The objective of the work is to mathematically characterize and experimentally validate the effects of limited-preview filtering of B-splines on the accuracy and speed of manufacturing machines that suffer from motion-command-induced vibration. The motion commands for a vibration-prone machine will be represented as B-splines. To facilitate computationally efficient online vibration compensation, the B-splines will be filtered in small batches (limited preview) using a model of machine dynamics. However, limited-preview filtering of B-splines introduces approximation errors with poorly understood effects on the accuracy and versatility of online vibration compensation. Methods from linear systems theory will be employed to characterize and mitigate the effects of the approximation errors.
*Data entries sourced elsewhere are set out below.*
* TaWS<sub>4</sub> (P-6m2, No. 187): rev-vdW-DF2 theoretical density 7.318 g/cc, mean nearest-neighbor separation 2.445 Å, lattice parameter a 3.244 Å, length of lattice vector c 12.27 Å, average nearest-neighbor distance at the 3-coordinate S site 2.445 Å
* NbMo<sub>3</sub> (P-1, No. 2): GGA-PBEsol theoretical density 10.01 g/cc, mean nearest-neighbor separation 2.719 Å, lattice parameter a 5.245 Å, unit-cell edge length b 5.248 Å, length of lattice vector c 5.463 Å
* NbO<sub>2</sub> (niobium(IV) oxide) (Pa-3, No. 205): LDA theoretical density 6.657 g/cc, mean nearest-neighbor separation 2.042 Å, lattice parameter a 4.995 Å, average nearest-neighbor distance at the 6-coordinate Nb site 2.042 Å; vs measured: NbO2 (I41/a): density 5.9 g/cm³ (single crystal, 293 K)
* WAg (Pm-3m): r²SCAN theoretical density 14.87 g/cc, mean nearest-neighbor separation 2.766 Å, lattice parameter a 3.194 Å, average nearest-neighbor distance at the 8-coordinate W site 2.766 Å
* Pt<sub>3</sub>Cu<sub>3</sub>SnSb (Pmm2, No. 25): GGA-PBE theoretical density 13.18 g/cc, mean nearest-neighbor separation 2.703 Å, lattice parameter a 4.476 Å, unit-cell edge length b 5.935 Å, length of lattice vector c 4.820 Å, average nearest-neighbor distance at the 12-coordinate Cu site 2.815 Å
* ordered SnSe<sub>0.5</sub>Te<sub>0.5</sub> (Pmn2<sub>1</sub>, No. 31): r2SCAN+rVV10 theoretical density 6.172 g/cc, mean nearest-neighbor separation 2.848 Å, lattice parameter a 4.269 Å, unit-cell edge length b 11.84 Å, length of lattice vector c 4.726 Å, average nearest-neighbor distance at the 3-coordinate Sn site 2.872 Å
* Cu4InBi (P-6m2): GGA-PBEsol theoretical density 9.856 g/cc, mean nearest-neighbor separation 2.560 Å, lattice parameter a 4.503 Å, length of lattice vector c 5.545 Å, mean radius of the first coordination shell around the copper site 2.793 Å
* Sr<sub>2</sub>ZrSnO<sub>6</sub> (Pmm2, No. 25): GGA-PBEsol theoretical density 5.795 g/cc, mean nearest-neighbor separation 2.186 Å, lattice parameter a 4.107 Å, unit-cell edge length b 8.155 Å, length of lattice vector c 4.117 Å, average nearest-neighbor distance at the 5-coordinate Sn site 2.038 Å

Moreover, effects of uncertainties in machine dynamics on the accuracy of filtered B-splines will be analyzed mathematically with a goal of maximizing the robustness of online vibration compensation to variations in system dynamics. Lastly, techniques from model predictive control will be leveraged to develop a scientific methodology for maximizing the speed of vibration-prone machines without sacrificing positioning accuracy. The theoretical understanding and methods developed through this research will be validated experimentally on 3D printers and various other vibration-prone manufacturing machines.

This award reflects NSF's statutory mission and has been deemed worthy of support through evaluation using the Foundation's intellectual merit and broader impacts review criteria.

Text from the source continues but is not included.